The Phantom Tollbooth turns 50

11 December 2011

And yet the fifty-year birthday of a good children’s book marks a real passage, since it means that the book hasn’t been passed just from parent to child but from parent to child and on to child again. A book that has crossed that three-generation barrier has a good chance at permanence. So to note the fiftieth birthday of the closest thing that American literature has to an “Alice in Wonderland” of its own, Norton Juster’s “The Phantom Tollbooth”—with illustrations, by Jules Feiffer, that are as perfectly matched to Juster’s text as Tenniel’s were to Carroll’s—is to mark an anniversary that matters.

The Phantom Tollbooth turned 50 a couple of months ago. I have a deep affection for this book. I will never fail to be moved by the image of the conductor who orchestrates the sunset, colors coming in at the flourish of a baton – it was my first understanding of synesthesia, and continues to be my reference point. It was the moment that art transcended medium for me – that I understood that to write was to compose was to paint – all equivalent creative processes, despite the differences in syntax.

The excerpt at the beginning of this post is from an excellent Adam Gopnik piece in the New Yorker about the impact of the book. There’s also a sweet documentary project that was just funded on Kickstarter. Read the book if you haven’t, or reread it if you have. It’s a treasure.

Algebra in Wonderland?

10 March 2010

Were the fantastical plots by Lewis Carroll (a.k.a. Charles Dodgson) in Alice’s Adventures in Wonderland a playful way of attacking new ideas in mathematics? This piece by Melanie Bayley in the New York Times gave me a sense of amazement and delight. She suggests that Alice’s rapid changes in size and proportion are a satire of mathematician Augustus De Morgan’s purely symbolic system of algebra, while the Mad Hatter’s tea party is stuck in time because the characters are obeying the principles of William Rowan Hamilton’s principles of “pure time.”
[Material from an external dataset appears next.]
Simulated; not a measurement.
{"formula": "LaNi2GaSb", "space_group": "P4/nmm", "property": "electric field gradients and quadrupole couplings", "method": {"name": "r²SCAN", "program": "our DFT code", "known_error": "In our tests on 74 crystals, 83 quadrupole couplings of various elements lay typically 10% from the measured ones, and within 25% four times in five, though small ones can be far off."}, "notes": ["The gradients are for atoms at rest. Vzz is the tensor's principal value of largest size. A coupling is the size of eQVzz/h, for the isotope's tabulated quadrupole moment Q (Stone, IAEA, INDC(NDS)-0833, 2021). A site's number counts its element's sites in the structure's order.", "Spin–orbit coupling is left out, which can move the gradients at and beside Sb. In our tests it moved some heavy elements' by next to nothing, and Bi's in Bi₂Se₃ by over half."], "caution": "Some of these results are doubtful; see the notes after them.", "structure": {"origin_choice": 2, "cell": {"a": 4.334, "c": 9.961}, "sites": [["La", "2c", 0.25, 0.25, 0.2538], ["Ni", "2a", 0.75, 0.25, 0], ["Ni", "2c", 0.25, 0.25, 0.6128], ["Ga", "2b", 0.75, 0.25, 0.5], ["Sb", "2c", 0.25, 0.25, 0.8654]], "relaxed_in": "r²SCAN", "starting_structure": "a calculated one from the Open Quantum Materials Database"}, "values": {"sites": {"La": {"Vzz_1e21_V_per_m2": 1.2, "asymmetry": 0.0, "isotope": "139La", "quadrupole_coupling_size_MHz": 5.98, "highest_NQR_line_MHz": 1.28}, "Ni1": {"Vzz_1e21_V_per_m2": 0.72, "asymmetry": 0.0, "isotope": "61Ni", "quadrupole_coupling_size_MHz": 2.82, "highest_NQR_line_MHz": 1.41}, "Ni2": {"Vzz_1e21_V_per_m2": -0.44, "asymmetry": 0.0, "isotope": "61Ni", "quadrupole_coupling_size_MHz": 1.72, "highest_NQR_line_MHz": 0.861}, "Ga": {"Vzz_1e21_V_per_m2": -1.04, "asymmetry": 0.0, "isotope": "69Ga", "quadrupole_coupling_size_MHz": 4.31, "highest_NQR_line_MHz": 2.16}, "Sb": {"Vzz_1e21_V_per_m2": 5.14, "asymmetry": 0.0, "Vzz_axis": "along c (towards a neighbouring Ni)", "isotope": "121Sb", "quadrupole_coupling_size_MHz": 67.5, "highest_NQR_line_MHz": 20.3}}}, "ground_state": {"method": "r²SCAN", "program": "our DFT code", "energy_above_hull_meV_per_atom": 100, "magnetic_order": "none"}, "notes_on_the_results": {"notes": ["By Löwdin's projections, Sb's p orbital along the axis of Vzz holds 1.21 electrons, and the two across it 1.26 each on average. These counts move charge from anions to cations, so they compare only between sites with like neighbours, and to about 0.03 electron. In our tests an imbalance of under 0.2 electron followed the gradient poorly.", "The gradient at Ni1 and Ni2 is less sure than the known error says. In our repeats of gradients over 0.3 × 10²¹ V/m² that passed our other checks, our DFT code's and VASP's sizes differed by over a quarter at 17 of 48 sites of Ni and 12 of 44 of Ir, against 4% of all others.", "At La, Ni1, Ni2 and Ga, a coarser mesh of k-points may change the gradient by up to a quarter, or by 0.04 × 10²¹ V/m² where it is small."]}, "run_times": {"this_property": ["Our DFT code, r²SCAN single point with electric field gradients (10 atoms, 2,250 k-points): 16 s on 16 vCPUs (AMD EPYC).", "Our DFT code, r²SCAN single point with electric field gradients (10 atoms, 968 k-points): 81 s on 4 vCPUs (Intel Xeon).", "Our DFT code, r²SCAN single point (10 atoms, 486 k-points): 73 s on 4 vCPUs (Intel Xeon).", "Together these used 15 vCPU-minutes."]}}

If this is true, it puts a wonderful new lens on one of my favorite joyful books. To visualize mathematical concepts and properties through the behavior of characters is such a clever way to make these ideas accessible, and to expose both their appeal and their absurdity. It’s an ingenious way of adding a layer of emotion to rational concepts, infusing a dry academic debate with charm and relevance.